In a June 7 letter to the president, former Secretary of Defense William Perry, former Chairman of the Joint Chiefs of Staff General John Shalikashvili and former Senator Sam Nunn joined 12 other foreign policy experts to recommend that the NMD deployment decision be deferred. Citing "significant unresolved issues," such as cost, technology, and security policy implications, the authors urged the president "not to be forced by artificial deadlines" and suggested he pursue discussions with foreign countries and "vigorous diplomatic initiatives to reduce threats."

Two additional letters, one signed by 33 Russia experts and another by 45 China experts, also counseled the president against endorsing deployment this year. Dated June 9, the letter from the Russia experts, including former U.S. Ambassador to the Soviet Union Arthur Hartman, argued that NMD deployment "poses an implicit threat to Russia's deterrent force" and could "further aggravate U.S. relations with Russia." Expressing similar concerns, the June 29 letter assessing the possible Chinese reaction said a "precipitous" U.S. NMD deployment decision would likely serve as a "catalyst for China to accelerate nuclear weapons modernization." Pentagon spokesman Kenneth Bacon dismissed these concerns June 29, arguing, "We anticipate that [China] will do that whether or not we deploy" an NMD system.

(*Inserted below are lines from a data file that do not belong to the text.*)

Machine-learning estimates for real and hypothetical materials (not first-principles results)

crystal	theory	remark	threshold voltage shift ΔVth [V]
stack with Sm oxide between amorphous SiO₂ and amorphous HfO₂	ML-r²SCAN	a learned potential made the glass; this method failed a lab check; the HfO2 is largely crystalline	-0.492
amorphous SiO2/HfO2 with an oxide layer of 75% P and 25% Na	ML-r²SCAN	a learned potential made the glass; this method failed a lab check; the HfO2 is largely crystalline	-0.829
amorphous SiO2/HfO2 with an oxide layer of 50% Al and 50% Sn, at 3.6×10¹⁴ cations/cm²	ML-r²SCAN	a learned potential made the glass; this method failed a lab check; the HfO2 is largely crystalline	0.047
a-SiO₂/a-HfO₂ heterostructure with a ternary oxide interlayer of 50 cation% Be and 50 cation% Lu	ML-r²SCAN	a learned potential made the glass; this method failed a lab check; the HfO2 is largely crystalline	-0.130
amorphous SiO2/HfO2 with an oxide layer of 75% Pb and 25% Ca	ML-r²SCAN	a learned potential made the glass; this method failed a lab check; the HfO2 is largely crystalline	-0.913
amorphous SiO2/HfO2 with an oxide layer of 75% Ac and 25% Sr	ML-r²SCAN	a learned potential made the glass; this method failed a lab check; the HfO2 is largely crystalline	-0.756
stack with Sc oxide between amorphous SiO₂ and amorphous HfO₂	ML-r²SCAN	a learned potential made the glass; this method failed a lab check; the HfO2 is largely crystalline	-0.118
a-SiO₂/a-HfO₂ heterostructure with a ternary oxide interlayer of 75 cation% Pm and 25 cation% Zr	ML-r²SCAN	a learned potential made the glass; this method failed a lab check; the HfO2 is largely crystalline	-0.441
a-SiO₂/a-HfO₂ heterostructure with a ternary oxide interlayer of 75 cation% Be and 25 cation% Rb	ML-r²SCAN	a learned potential made the glass; this method failed a lab check; the HfO2 is largely crystalline	-0.564
a-SiO₂/a-HfO₂ heterostructure with a ternary oxide interlayer of 50 cation% Pr and 50 cation% Sr	ML-r²SCAN	a learned potential made the glass; this method failed a lab check; the HfO2 is largely crystalline	-0.948
a-SiO₂/a-HfO₂ heterostructure with a ternary oxide interlayer of 75 cation% Th and 25 cation% Rb	ML-r²SCAN	a learned potential made the glass; this method failed a lab check; the HfO2 is largely crystalline	-0.840
amorphous SiO2/HfO2 with an oxide layer of 75% Ta and 25% Sm	ML-r²SCAN	a learned potential made the glass; this method failed a lab check; the HfO2 is largely crystalline	-0.194
a-SiO₂/a-HfO₂ heterostructure with a ternary oxide interlayer of 75 cation% Al and 25 cation% Po	ML-r²SCAN	a learned potential made the glass; this method failed a lab check; the HfO2 is largely crystalline	-0.397
amorphous SiO2/HfO2 with an oxide layer of 75% Al and 25% Sm	ML-r²SCAN	a learned potential made the glass; this method failed a lab check; the HfO2 is largely crystalline	-0.081
a-SiO₂/a-HfO₂ heterostructure with a ternary oxide interlayer of 50 cation% Pm and 50 cation% Zr	ML-r²SCAN	a learned potential made the glass; this method failed a lab check; the HfO2 is largely crystalline	-0.329
amorphous SiO2/HfO2 with an oxide layer of 50% In and 50% Cs	ML-r²SCAN	a learned potential made the glass; this method failed a lab check; the HfO2 is largely crystalline	-1.249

Clinton's decision is still scheduled for later this year despite the system's most recent test failure on July 8. (See p. 25.) Prior to this test, Gansler and Kadish had emphasized that a deployment decision could be made even with a test failure. "Depending upon the types of failures, we may still be able to say [this NMD system is] technically feasible," Gansler stated June 20. Such a determination would allow Clinton to authorize radar construction contracts this year.

However, according to the General Accounting Office, actual site construction cannot begin until the system achieves two intercepts because the Pentagon's own criteria for the system passing a deployment readiness review is two intercepts. To date, the system has one hit and two misses. A fourth intercept test is set for October or November.

The 1972 ABM Treaty prohibits national missile defenses capable of protecting a country's entire territory from strategic ballistic missiles or a base for such a defense. While the proposed defense would violate the treaty, there is no agreed understanding of at what point building the system becomes a clear violation. Administration lawyers have reportedly prepared legal arguments concluding early site preparation and construction activities would not constitute a violation. Clinton has stated he does not want to abrogate the treaty, and he is seeking negotiations with Russia to amend the treaty to permit the U.S. defense. (See p. 26.)